Election victories in multiple states last week gave Democrats further encouragement and a reinvigorated sense of purpose.

But a group of eight Senate moderates broke ranks to cut a deal with Republicans that offers a vote in the upper chamber on health care subsidies — but no floor time in the House and no guarantee of action.

Democrats are now deep in a painful reckoning over how their tough stance crumbled without any notable win.

Democratic leadership is arguing that — while their health care demands went largely unheard — they were able to shine the spotlight on an issue they hope will power them to victory in the 2026 midterm elections.

“Over the last several weeks, we have elevated successfully the issue of the Republican health care crisis, and we’re not backing away from it,” House Minority Leader Hakeem Jeffries told MSNBC.

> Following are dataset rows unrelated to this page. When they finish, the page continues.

Simulation summary

When Co2RhSi (space group P21/m, No. 11) is calculated with r2SCAN, the density is 8.77 g/cm³, the energy above competing phases is 41 meV/atom, the cohesive energy is 5.29 eV/atom and the states at Fermi level is 0.61 per eV per atom.
When Cu2MnTiO6 (space group P21/m, No. 11) is calculated with r2SCAN+U, the calculated least direct gap is 0.63 eV.
We ran r2SCAN+rVV10 on CoGa2VTe6 (space group R-3m) and found that its formation energy is -0.33 eV per atom.
When trigonal K3Na(SeO4)2 is calculated with r2SCAN, the formation energy is -1.54 eV per atom.
We ran r2SCAN on ErCoGe (space group Pnma) (remark: 4f moments left out) and found that its largest atomic moment is 1.21 μB, its magnetisation is 0.00 T, its size of the spin polarisation at Fermi level is 0.00 % and its lead of parallel spins over the best other order is -68 meV per magnetic atom.
We ran HSE06 on SrCdSb2O7 (space group Imma, No. 74) and found that its formation energy is -1.78 eV per atom.
When AcInSe2 (space group I41/amd, No. 141) is calculated with HSE06, the calculated band gap is 0.70 eV.
We ran r2SCAN on BaPt5In2 (space group Cmc21, No. 36) and found that its net magnetic moment is 0.00 μB per atom.
When 2H-WS2 is calculated with r2SCAN+D4, the shear modulus is 41 GPa and the Young's modulus is 100 GPa. When WS2 (P63/mmc) is measured, the Young's modulus is 302.4 GPa (monolayer).
When BN (space group R3m, No. 160) is calculated with HSE06+D3, the formation energy is -1.37 eV per atom. In experiments on BN (hexagonal (α, graphite-like), P63/mmc), the formation enthalpy is -252.3 kJ/mol.
When Mg3MoN4 (space group P-1, No. 2) is calculated with r2SCAN, the volume is 10.6 Å³ per atom.
We ran r2SCANh on PrY2H6 (space group Immm, No. 71) and found that its volume is 12.5 Å³ per atom.
When Eu3Cu2Se4 (space group C2/c) is calculated with r2SCAN, the volume is 24.5 Å³ per atom.
We ran r2SCAN+U on HoCoB5O10 (space group P21/c, No. 14) and found that its formation energy is -2.77 eV per atom.
When BaSrTiF6 (space group P21, No. 4) is calculated with r2SCAN+U, the net magnetic moment is 0.00 μB per atom.
When Sc6Ni8Ir8Si7 (space group Fm-3m, No. 225) (face: (1 1 1)) is calculated with r2SCAN, the surface energy of the lowest termination of (111) is 1.69 J/m² and the work function of the lowest termination of (111) is 4.72 eV.
When Mn2Co3Si (space group Cmmm, No. 65) is calculated with r2SCAN, the largest atomic moment is 3.30 μB, the magnetisation is 1.59 T, the size of the spin polarisation at Fermi level is 71 % and the lead of parallel spins over the best other order is 41 meV per magnetic atom.
When Y4Zn3In (space group R-3m, No. 166) is calculated with r2SCAN, the formation energy is -0.45 eV per atom.
We ran r2SCAN+rVV10 on Cr2RuSb6 (space group Pnnm, No. 58) and found that its largest atomic moment is 2.76 μB, its magnetisation is 0.00 T and its lead of parallel spins over the best other order is -90 meV per magnetic atom.
When MgPdBi2 (space group P-3m1, No. 164) is calculated with PET-MAD, harmonic, on a structure that the potential relaxed and DFT didn't, the lowest optical phonon at Γ (negative if imaginary) by a learned potential is 69 cm⁻¹, the highest phonon at Γ without the LO shift by a learned potential is 237 cm⁻¹, the lowest phonon among the waves that double the cell (negative if imaginary) by a learned potential is 41 cm⁻¹, the most imaginary phonon (negative, or 0 if there is none) by a learned potential is 0 cm⁻¹, the top of the phonon spectrum by a learned potential is 241 cm⁻¹ and the mean phonon frequency by a learned potential is 108 cm⁻¹.
We ran HSE06 on Cs3Sb2Br9 (space group P-3m1, No. 164) and found that its calculated band gap is 2.38 eV. Experiment gives it a band gap of 2.36 eV (trigonal).
We ran r2SCAN on SrCaNd2Co4 (space group Pmm2) and found that its density is 5.61 g/cm³, its energy above competing phases is 147 meV/atom and its states at Fermi level is 0.60 per eV per atom.
We ran r2SCAN+rVV10 on FeScGeSe5 (space group Cmc21, No. 36) and found that its formation energy is -0.79 eV per atom.
When ScIr6SnB (space group F-43m, No. 216) is calculated with r2SCAN, the volume is 14.4 Å³ per atom.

But his Senate counterpart Chuck Schumer is facing a backlash from the fractious progressive base for failing to keep his members unified, with a handful of House Democrats calling for his head.

Outside Washington, some of the party’s hottest prospects for the 2028 presidential nomination added their own voices to the chorus of opprobrium.

California Governor Gavin Newsom called the agreement “pathetic,” while his Illinois counterpart JB Pritzker said it amounted to an “empty promise.” Former transportation secretary Pete Buttigieg called it a “bad deal.”